The Hong Kong bourse operator proposes that a SPAC must distribute each of SPAC shares and SPAC warrants to a minimum of 75 professional investors. Among them, 30 must be institutional professional investors.

This proposal on professional investors is among 10 key items outlined in the consultation paper, which will seek views of stakeholders until end October.

The HKEX says a strict approach will help “ensure only SPACs with experienced and reputable promoters are listed that seek good quality De-SPAC targets’’.

ALSO READ: Hong Kong 'targeting first SPAC listing by end of year'

De-SPAC is the process of wrapping up the business combination with the private company target.

“We propose that the securities of a SPAC be marketed to and traded by professional investors only prior to the completion of a De-SPAC transaction. This will mean that the number of investors who are eligible and willing to subscribe for the shares of a SPAC in its initial offering will be much smaller than the number of investors in a typical IPO, as non-professional investors will not be able to subscribe,’’ the HKEX says.

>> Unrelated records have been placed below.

DFT results

Compound	Symmetry	Case	Functional	Remark	Result
Y2Au2Si3	#11	-	DFT (r2SCAN)	-	mean density of states in a window of roughly ±0.4 eV centred on E_F 0.268 states/eV per atom
V3Al	Pm-3n	-	HISS+SOC	doubtful: the run may have ended in a false, metastable or unconverged electronic or spin state	mean density of states in a window of roughly ±0.4 eV centred on E_F 0.826 states/eV per atom
Ir3B2	#43	neutral V_Ir defect (site 2 of 2), 30 atoms per supercell	DFT (r2SCAN)	-	mean density of states in a window of roughly ±0.4 eV centred on E_F 0.521 states/eV per atom
MgCoZn12	#12	-	DFT (r2SCAN)	-	mean density of states in a window of roughly ±0.4 eV centred on E_F 0.249 states/eV per atom
ditantalum nitride	#162	-	SOGGA	-	mean density of states in a window of roughly ±0.4 eV centred on E_F 0.363 states/eV per atom
SnPt4Se10	#164	-	HISS	-	mean density of states in a window of roughly ±0.4 eV centred on E_F 0.050 states/eV per atom
Ir2Ni	#139	Au_Ni defect, 1 out of 9	DFT (LDA)	-	mean density of states in a window of roughly ±0.4 eV centred on E_F 1.277 states/eV per atom
A15 V3Ir	-	-	MS-B86bl	-	mean density of states in a window of roughly ±0.4 eV centred on E_F 0.734 states/eV per atom
AlB2-type molybdenum diboride	-	N_B defect, 1 out of 16	BEEF-vdW	-	mean density of states in a window of roughly ±0.4 eV centred on E_F 0.450 states/eV per atom
Y5PdAl4	#123	neutral V_Y defect (site 1 of 3), 40 atoms per supercell	r2SCAN-L	-	mean density of states in a window of roughly ±0.4 eV centred on E_F 0.569 states/eV per atom
Nb3Si2	#127	Fe_Nb defect (4-fold site), dopant: Fe, 16.7%	AM05	-	mean density of states in a window of roughly ±0.4 eV centred on E_F 0.643 states/eV per atom; spin polarisation of the electronic states near the Fermi level -13.46 %; cell spin magnetic moment 1.925 μ_B; highest spin moment of any atom 1.981 μ_B
Ti2GaN	P63/mmc	Si substituting for Ga, 1 in 8	DFT (r2SCAN)	-	mean density of states in a window of roughly ±0.4 eV centred on E_F 0.415 states/eV per atom
PtCuZn3	C2/c	Au substituting for Cu, 1 in 6	vdW-DF2	-	mean density of states in a window of roughly ±0.4 eV centred on E_F 0.287 states/eV per atom
Cr4FeIr4	#44	-	mBEEF	-	mean density of states in a window of roughly ±0.4 eV centred on E_F 1.177 states/eV per atom
Nb2Mn3Rh	#194	-	MS-B86bl	-	mean density of states in a window of roughly ±0.4 eV centred on E_F 1.025 states/eV per atom
TiMoCoAl	#216	-	optB86b-vdW	-	mean density of states in a window of roughly ±0.4 eV centred on E_F 1.203 states/eV per atom; spin polarisation of the electronic states near the Fermi level -1.78 %; highest spin moment of any atom 1.273 μ_B
Y8GeAs4S3	R-3m	neutral As-on-S antisite, 32-atom cell	hybrid DFT (HSE06)	-	mean density of states in a window of roughly ±0.4 eV centred on E_F 0.170 states/eV per atom
NaLiRu2O6	#5	-	TPSS	-	mean density of states in a window of roughly ±0.4 eV centred on E_F 0.477 states/eV per atom
bismuth oxytelluride	#139	H_O defect, dopant: H, 25%	DFT (r2SCAN)	doubtful: the average over energy may be far from the value at the Fermi level itself, and can even change the other way	mean density of states in a window of roughly ±0.4 eV centred on E_F 0.326 states/eV per atom
Ni4Al	#12	-	r2SCAN-L	-	mean density of states in a window of roughly ±0.4 eV centred on E_F 1.308 states/eV per atom
Ni2AuSn4	R-3m	Mo substituting for Au, 1 in 4	DFT (r2SCAN)	-	mean density of states in a window of roughly ±0.4 eV centred on E_F 0.400 states/eV per atom
Ru7Ni3	#187	Co_Ru defect (site 2 of 4), dopant: Co, 14.3%	TASK	-	mean density of states in a window of roughly ±0.4 eV centred on E_F 1.067 states/eV per atom; spin polarisation of the electronic states near the Fermi level -26.68 %; cell spin magnetic moment 4.633 μ_B; highest spin moment of any atom 1.909 μ_B
Mo3SnS6Se2	#156	As_S defect (site 2 of 6), 1 out of 18	MS-B86bl	-	mean density of states in a window of roughly ±0.4 eV centred on E_F 0.140 states/eV per atom
Ti3W3Al2C4	#156	neutral V_W defect (site 2 of 3), 48 atoms per supercell	hybrid DFT (HSE06)	-	mean density of states in a window of roughly ±0.4 eV centred on E_F 0.322 states/eV per atom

There are no investor restrictions in the NYSE, Nasdaq and London for SPAC investors. In the NYSE and Nasdaq, SPACs have a unit issue price of US$10. There is no minimum fund raising size, but a minimum market capitalization of US$50 million is required. London sets a £100 million (HK$1.1 billion) minimum in terms of aggregate gross cash proceeds raised.

Singapore has not proposed restrictions on investors either. Retail investors are allowed to participate in the IPO. 

Early euphoria on SPACs this year has waned in the US.

In August, S&P Global Market intelligence reported that SPAC initial public offering activity “significantly slowed’’ in the US in the second quarter. These vehicles raised US$16 billion in capital in 110 IPO transactions.

S&P said activity has dropped by 85 percent from the earlier quarter, although this is the fourth-largest quarterly volume of SPAC issuance in the past four and a half years.

Reputed law firm, Mayer Brown, estimates that in 2020, US-listed SPAC volumes shot up by 275 percent year over year to an all-time high of US$51.5 billion.